Palermo Cruise
Traditions, culture and cuisine in Trinacria
A vacation to Italy with MSC Cruises is the perfect chance to visit the regional capital of Sicily.
A lively, bustling, noisy port, Palermo yet holds an unrivalled display of Norman art and architecture and Baroque churches, combined with a warren of medieval streets and markets.
With Sicily’s greatest concentration of sights, and the biggest historic centre in Italy bar Rome, Palermo is a complex, multilayered port that can easily feel overwhelming if you try to do or see too much in one Mediterranean cruise visit.

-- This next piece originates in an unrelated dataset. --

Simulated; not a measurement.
{"formula": "GdTa3O9", "space_group": "Pnma", "property": "refractive index and optical absorption", "method": {"name": "r²SCAN by independent particles, moved to HSE06's gap, without excitons, local fields, phonons or spin–orbit coupling", "program": "dft", "known_error": "We have no test on magnets, and in our tests on 54 other crystals with direct gaps over 1.2 eV, it missed the refractive index measured below the gap by 3% on average."}, "notes": ["In a magnet one shift for all transitions is crude, and those within an ion's own shell, which colour many such crystals, are missing. r²SCAN misplaces the f levels of Gd, so the transitions from or to them are unreliable.", "The onsets share the error of HSE06's gap. In our tests on 35 oxides of early transition metals to which it gave over 4 eV, HSE06's gap was always wider than the measured one, mostly an edge of absorption, by 1.0 eV on average.", "The remaining notes are on the crystal's structure and ground state.", "In a wide-gap oxide of Ti, V, Nb, Ta, Mo or W, the gap in r²SCAN is typically 0 to 15% below the measured edge of absorption, by our tests.", "r²SCAN can choose the wrong magnetic order, or give one to a crystal that really has none."], "caution": "The crystal's structure or ground state is in some doubt; see the notes after the results.", "values": {"refractive_index_at_long_wavelengths": 2.18, "electronic_permittivity": 4.76, "refractive_index_at_589_nm": 2.24, "refractive_index_at_589_nm_by_polarisation": {"along a": 2.22, "along b": 2.29, "along c": 2.2}, "birefringence_at_long_wavelengths": 0.077, "birefringence_at_589_nm": 0.089, "abbe_number": 31, "onset_of_direct_absorption_at_1_per_μm_eV": 4.73, "onset_above_band_gap_eV": 0.41, "onset_of_direct_absorption_at_10_per_μm_eV": 5.1, "direct_absorption_at_589_nm_per_μm": 0, "efficiency_of_an_ideal_solar_cell_0.5_μm_thick_by_direct_absorption_percent": 0.0}, "structure": {"cell": {"a": 6.453, "b": 7.604, "c": 12.496}, "sites": [["Gd", "4c", 0.0561, 0.25, 0.4686], ["Ta", "4a", 0, 0, 0], ["Ta", "8d", 0.204, 0.0024, 0.7133], ["O", "4c", 0.1649, 0.25, 0.6714], ["O", "4c", 0.2997, 0.25, 0.1947], ["O", "4c", 0.4296, 0.25, 0.4735], ["O", "8d", 0.015, 0.0432, 0.8429], ["O", "8d", 0.1047, 0.0333, 0.332], ["O", "8d", 0.207, 0.5298, 0.5376]], "relaxed_in": "r²SCAN", "starting_structure": "a calculated one from the Alexandria database"}, "ground_state": {"method": "r²SCAN", "program": "dft", "energy_above_hull_meV_per_atom": 10, "magnetic_order": "antiferromagnetic", "kind_of_order_is_decided_in_this_method": false}, "notes_on_the_results": {"notes": ["Every transition is moved up by 1.04 eV, which makes the least direct gap 4.32 eV, as in HSE06. That is also its band gap.", "The transition across r²SCAN's least direct gap, at Γ, is weak: its Kane energy 2|p|²/m is 0.04 eV, as a mean over polarisations (0.00 along a, 0.13 along b and 0.00 along c). The first transition at that point whose mean Kane energy is 1 eV or more lies 0.72 eV higher.", "Direct absorption that is under 1 per μm, but can still matter in a thick piece, begins at the least direct gap of 4.32 eV.", "Some polarisation reaches 1 per μm at 4.67 eV, and at 4.78 eV all of them do, a spread of 0.11 eV. By axis, it is first reached at 4.76 eV along a, 4.67 eV along b and 4.78 eV along c.", "Up to 11 eV, the mean ε₂, smoothed by 0.1 eV, has a peak of 6.3 at 6.4 eV.", "The remaining notes are on the crystal's structure and ground state.", "The crystal lies 10 meV per atom above another structure of this formula, one from the Materials Project in space group P2_1/m.", "The magnetic order is undecided, since the lowest states are too close to rank with confidence."]}, "run_times": {"this_property": ["HSE06 single point with band energies (52 atoms, 12 k-points, bands at 6 k-points, spin-polarised): 2.9 min on 32 vCPUs (Intel Xeon).", "r²SCAN single point with independent-particle optics (52 atoms, 72 k-points, 36-point k-mesh for the optics, 469 bands, k·p interpolation between the k-points, spin-polarised): 5.4 min on 16 vCPUs (AMD EPYC).", "r²SCAN single point with independent-particle optics (52 atoms, 72 k-points, 1 k-point for the optics, 185 empty bands, spin-polarised): 5.6 min on 16 vCPUs (AMD EPYC).", "Together these used 4.5 vCPU-hours."]}}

The best thing to do here is just to wander as the fancy takes you, sifting through Palermo’s jumbled layers of crumbling architecture, along deserted back alleys, then suddenly emerging in the midst of an ebullient street market.
Select an area (La Kalsa, or the sprawling markets of Ballarò), and enjoy your cruise excursion.

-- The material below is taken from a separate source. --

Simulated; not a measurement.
{"formula": "AuInAs2", "space_group": "P2/m", "property": "optical response and colour of a metal", "method": {"name": "r²SCAN", "program": "dft", "known_error": "In our tests on 21 metals, its reflectance near 633 nm missed the measured one by 4 percentage points in the median, but by 19 to 28 in copper, TiN and AuAl₂, and in an earlier test by 38 in VN."}, "notes": ["The spectrum is that of independent particles, without local fields or spin–orbit coupling. The free electrons' damping isn't calculated, but taken as 0.1 eV. The transitions between bands are smeared by 0.1 eV, and their lifetimes, which would smooth peaks and dips, are left out.", "A reflectance is a flat surface's at normal incidence, and the colour is that of its mirror reflection in daylight. They and ε are means over polarisations. The film is free-standing and has that mean ε, and the sunlight is AM1.5G. The sphere is far smaller than the wavelength, and a value for a range is a mean over photon energy.", "r²SCAN puts the filled d bands of Au too high, so any transitions from them begin too low, in a true metal by some tenths of an eV.", "The lowest plasmon is taken as the first energy at which ε₁ rises through zero with an ε₂ under 2, or under 5 if that zero is sharp. The strongest peak of energy loss can lie far higher. Over 8 eV ε₁ often grazes zero, so the plasmon can be many eV wide, and another zero could have counted. Its energy hasn't been tested against measurement."], "values": {"unscreened_plasma_energy_of_free_electrons_eV": 5.71, "least_unscreened_plasma_energy_over_polarisations_eV": 3.99, "polarisation_of_plasmon_and_onset": "in the direction in which the crystal conducts best", "lowest_plasmon_eV": 15.02, "interband_onset_eV": null, "reflectance_percent": {"450 nm": 62, "550 nm": 66, "633 nm": 64, "650 nm": 63}, "permittivity_at_633_nm": {"ε1": -7.4, "ε2": 25}, "interband_ε2": {"0.5 eV": 49, "0.75 eV": 50, "1 eV": 42, "1.25 eV": 34, "1.5 eV": 27, "2 eV": 25, "3 eV": 14, "5 eV": 4.9}, "plasmonic_quality_−ε1/ε2_at_633_nm": 0.29, "colour_CIELAB": {"L*": 84, "a*": -1, "b*": 2, "C*": 2}, "sunlight_absorbed_by_an_opaque_piece_percent": 34, "daylight_through_a_10_nm_film_percent": 19, "width_of_hyperbolic_range_eV": 0.0, "absorption_of_a_small_sphere_in_water_um2_per_um3": {"400 to 700 nm": 12, "700 to 1350 nm": 4.1}, "mean_interband_ε2_from_800_to_2500_nm": 40}, "structure": {"cell": {"a": 4.654, "b": 3.933, "c": 5.102, "beta": 106.16}, "sites": [["Au", "1a", 0, 0, 0], ["In", "1g", 0.5, 0, 0.5], ["As", "2n", 0.2629, 0.5, 0.8226]], "relaxed_in": "r²SCAN", "starting_structure": "a calculated one from the Alexandria database"}, "ground_state": {"method": "r²SCAN", "program": "dft", "energy_above_hull_meV_per_atom": 132, "magnetic_order": "none"}, "notes_on_the_results": {"notes": ["The free electrons' plasma energy is 5.71 eV (6.7 along b, 6.1 at 25° from a and 4.0 at 42° from c). The plasmon is given for light polarised in the direction in which the crystal conducts best. With the transitions between bands, the lowest plasmon lies at 15.02 eV, where that polarisation's ε₁ rises through zero and ε₂, with the free electrons' part, is 0.75.", "For light polarised in the direction in which the crystal conducts best, the ε₂ of the transitions between bands is already over 1 at 0.3 eV, the lowest energy that is looked at, so no onset is given. A clear window, in which it stays under 1 just above the plasmon, is looked for only where the plasmon lies under 5 eV.", "At 633 nm, by axis, ε is −21 + 28i along b, −13 + 28i at 28° from a and 12 + 21i at 44° from c. Depending on the polarisation, the reflectance runs from 49 to 74%, a contrast of 25 points.", "The absorption of a small sphere of it in water has no strong, clear peak between 0.5 and 5 eV, but rises to 105 μm² per μm³ by 5 eV. The sphere's plasmon needs ε₁ near −3.5 and a small ε₂.", "From 0.93 eV to 3.45 eV, ε₁ is negative for one polarisation and positive for another. But to count as hyperbolic it has to be larger in size than ε₂ in both, and no such range is 0.05 eV wide. Within that stretch it comes nearest at 1.89 eV, where ε is −20 + 30i along b and 13 + 19i at 43° from c.", "The remaining notes are on the crystal's structure and ground state.", "Another structure of this formula, one from Alexandria in space group C2/m, lies 78 meV per atom below the crystal."]}, "run_times": {"this_property": ["r²SCAN single point with independent-particle optics (4 atoms, 648 k-points, 58 bands, k·p interpolation between the k-points): 90 s on 4 vCPUs (Intel Xeon)."]}}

Across Via Maqueda is Piazza Pretoria, floodlit at night to highlight the nude figures of its great central fountain, with its racy sixteenth-century Florentine design. The piazza also holds the restored town hall, while towering above both square and fountain is the massive flank of Santa Caterina, Sicilian Baroque at its most exuberant, every inch of the enormous interior covered in a wildly decorative relief-work.
On the south of the island, a couple of kilometres below modern Agrigento, a series of Doric temples – the most captivating of Sicilian Greek remains and a grouping unique outside Greece – are strung out along a ridge facing the sea. Greek colonists surrounded it with a mighty wall, formed in part by a higher ridge on which stood the acropolis. The southern limit of the ancient city was a second, lower ridge and in the fifth century BC it was here, in the “Valle dei Templi”, that the city architects erected their sacred buildings.